I’ve also been out to the new apartment to do some measuring.  I needed to see it again as not being a visual person, I couldn’t really remember it and also, my spatial abilities are more lacking than they already were to begin with.  I blame the meds but it could be possible mental deterioration as well.  Shit, the place is small.  Especially the bedroom.  My bed is pretty much going to take up the entire room.  Oh well.  I think I can make everything else manage.  I’ll just have to, I suppose.  We currently have a huge one bedroom and I suppose I could have rented one very large as well if I was willing to go out of my budget but I am trying to be smart with my money.

My colleague and his father have managed to come through–at least to come and have a look to do some painting.  Again, upon a second look, it was interesting.  I realized that the colours weren’t exactly as I had remembered.  It also has lovely exposed brick which I absolutely love but of course, some idiot in the past has painted over it.  It would be ideal to have it restored but that is completely out of the question price wise.  There is a lot of white.  More than I remember so I could just simply white wash it all and be done with it.  I will see what they suggest as I have no clue and am completely uninspired at this point.  I can’t “decorate” to save my life anyway.

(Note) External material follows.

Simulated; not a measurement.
{"material": "amorphous Si₈₅Ca₁₅ oxynitride with 52% N", "nominal_atomic_percent": {"Ca": 6.08, "N": 30.93, "O": 28.55, "Si": 34.44}, "how_its_cells_were_made": "The learned potential PET-MAD-S 1.6 cooled 6 melts of about 99 atoms (starting temperature 3700 to 4200 K) at 81 to 93 K/ps, with its pressure corrected to DFT's, to 45% of their starting temperature, and then to 300 K in a few ps. VASP, in r²SCAN+rVV10 without spin, then relaxed each glass's atoms and volume at 0 K. Springs kept the hot anions from pairing. So fast a quench leaves more disorder than a real glass has, and the composition may really crystallise or unmix.", "cell": "Number 4 of 6. One cell's values scatter about the glass's.", "atoms_in_the_cell": {"Ca": 6, "N": 30, "O": 27, "Si": 33}, "structure": {"method": "A learned potential's quench, last relaxed in r²SCAN+rVV10 by our DFT code.", "cubic_cell_side_angstrom": 10.546, "positions_angstrom": {"Ca": [[9.83, 3.3, 7.03], [1.62, 0.56, 4.77], [7.65, 3.52, 10.46], [0.22, 10.08, 9.45], [3.23, 8.71, 6.68], [6.96, 5.74, 7.46]], "N": [[3.08, 4.35, 4.88], [7.46, 2.95, 7.83], [0.01, 7.0, 9.01], [7.78, 7.87, 7.71], [6.65, 0.26, 8.91], [1.47, 2.5, 3.26], [5.84, 10.01, 6.56], [1.4, 6.65, 4.68], [6.15, 6.08, 3.54], [8.3, 5.93, 9.69], [9.82, 2.88, 2.04], [7.97, 4.93, 2.32], [8.54, 9.56, 5.56], [8.79, 9.03, 10.02], [5.45, 5.22, 1.06], [9.99, 1.7, 5.0], [5.83, 2.41, 0.76], [3.98, 0.18, 0.38], [5.19, 2.46, 5.97], [4.71, 7.96, 0.61], [0.92, 0.72, 0.89], [10.13, 4.53, 3.92], [2.39, 6.39, 7.17], [10.52, 5.61, 1.06], [6.59, 10.13, 1.01], [5.22, 8.68, 3.24], [7.41, 4.36, 5.49], [4.35, 9.0, 8.62], [10.41, 5.41, 6.61], [7.24, 1.42, 5.33]], "O": [[10.43, 4.09, 9.32], [2.84, 8.9, 4.4], [2.21, 9.16, 10.51], [2.73, 6.15, 0.43], [0.32, 9.12, 4.22], [4.1, 1.07, 8.12], [2.67, 10.29, 2.61], [8.56, 1.23, 9.92], [7.15, 7.54, 1.53], [5.01, 0.66, 2.76], [2.56, 2.44, 6.52], [9.04, 0.9, 7.35], [4.33, 4.57, 7.15], [1.6, 3.26, 0.59], [4.49, 6.06, 9.17], [0.22, 8.17, 6.67], [3.73, 3.31, 2.29], [9.34, 7.05, 4.69], [2.49, 4.32, 8.94], [1.84, 10.53, 7.12], [4.11, 6.87, 5.2], [1.49, 7.67, 2.22], [6.44, 7.66, 5.59], [2.04, 5.16, 2.66], [4.12, 0.32, 4.91], [1.45, 1.96, 8.77], [6.02, 3.48, 3.26]], "Si": [[7.66, 10.24, 10.22], [8.67, 7.61, 9.12], [5.21, 10.34, 8.15], [6.98, 4.62, 3.9], [9.82, 8.47, 5.34], [1.37, 3.39, 9.58], [10.4, 5.82, 4.99], [4.08, 9.99, 3.47], [2.38, 10.49, 1.01], [2.6, 3.81, 3.3], [3.88, 9.14, 10.19], [4.37, 6.32, 0.26], [6.75, 6.04, 1.93], [5.46, 7.35, 4.34], [5.6, 0.85, 5.53], [5.25, 3.56, 1.81], [7.18, 8.83, 6.49], [1.55, 6.18, 1.54], [10.34, 2.81, 3.77], [9.63, 4.63, 2.24], [3.83, 3.4, 6.09], [8.74, 0.72, 5.66], [5.38, 0.85, 1.17], [3.38, 5.42, 8.18], [2.55, 1.29, 7.7], [0.58, 6.7, 7.42], [1.56, 8.09, 3.79], [0.81, 2.21, 1.59], [5.96, 8.65, 1.62], [7.83, 1.39, 8.39], [2.76, 5.98, 5.43], [9.96, 5.67, 9.94], [6.86, 2.93, 6.17]]}}, "density": {"method": "The volume that VASP's r²SCAN+rVV10 gave after the learned potential's quench.", "known_error": "It was 4% from the measured density (root mean square) in 45 oxide glasses and dense films.", "g_per_cm3": 2.86}, "thermal_conductivity": {"method": "Calculated by the harmonic theory of Allen and Feldman, in r²SCAN+rVV10 without spin, by our plane-wave PAW DFT code. That relaxed the cell's atoms again at its volume, to 0.003 eV/Å, and found its force constants by perturbation theory, at 500 eV and Γ. They were interpolated to 4×4×4 wavevectors, with the long-ranged forces of the Born charges. A mode's diffusivity sums its couplings to the others by the heat flux, and we gave that sum's delta function a Gaussian's standard deviation of 1.7 meV, which is four spacings of the lower half of the modes. The modes have Bose–Einstein statistics, and the structure is frozen at every temperature. Anharmonicity, the long free paths of sound waves, any electrons' heat and a film's interfaces are left out.", "known_error": "It usually reads low, and it failed its check on films. For about 55 bulk oxide glasses at room temperature, it gave a median 0.8 of the measured value, and 0.65 to 1.1 for eight in ten. About a quarter of those were measured as diffusivities, which we multiplied by our own heat capacities. For 19 oxide and nitride films the median was 0.8 too, but that range was 0.5 to 1.6, and it predicted the changes between one laboratory's films no better than assuming none. In–Zn and In–Ga–Zn oxides read 0.45 to 0.75, and no oxide of Hf or Zr could be checked. Other temperatures are nearly unchecked, and the cold values can be much lower still, as Si₃N₄'s was at 100 K.", "at_300_k_w_per_m_k": 1.03, "along_x_y_and_z_at_300_k_w_per_m_k": [0.909, 1.13, 1.04], "by_temperature_w_per_m_k": {"100 K": 0.429, "150 K": 0.649, "200 K": 0.812, "250 K": 0.935, "300 K": 1.03, "400 K": 1.15, "500 K": 1.23, "600 K": 1.28}}, "dielectric_response": {"method": "Perturbation theory in r²SCAN+rVV10 by our DFT code, on a shifted 2×2×2 mesh, with the ions' part from the harmonic modes at Γ. One soft mode can dominate that part in a cell.", "known_error": "These weren't themselves checked against measurements. In 356 oxide cells both constants were a median 2% above those of a method in VASP, whose static constant erred by about 25% against measured oxides. That one was 1.6 to 1.8 times too high for five of nine films with much La or Zr, and only 0.4 to 0.6 of the four highest measured constants, those of Nb₂O₅, SrTa₂O₆, LaLuO₃ and a bismuth borate.", "electronic_dielectric_constant": 3.28, "static_dielectric_constant": 9.29, "mean_born_charges_e": {"Ca": 2.43, "N": -2.26, "O": -1.89, "Si": 3.16}}, "run_times": ["r²SCAN+rVV10 relaxation, perturbation theory with a field and Allen–Feldman sums in our DFT code (96 atoms): 422 s on 16 vCPUs (AMD EPYC)."]}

My partner has gone out now.  A friend came by to take her out.  All of our friends are (or were) her friends so I don’t know if they will remain my friends in the future.  If they are open to it, I am but I guess it remains to be seen.  My partner is also going out this evening as well.  Ah, alone time.  Best get used to that as well.  Will have lots of that in the near future.  But that is the course to be pursued.

She’s either been going out a bit or spending time in the other room when we are together? Or perhaps I am imagining it? Maybe it’s because I come home and spend time fiddling on the computer most of the evening? I don’t know.

So yes, she and her/our friend went to go out and buy her a bed.  When they left, I said, “Have fun.”  Fuck me.  The things that come out of my mouth sometimes.  I just want to shoot myself when I don’t express myself correctly or say things impulsively.  I should be gagged most of the time.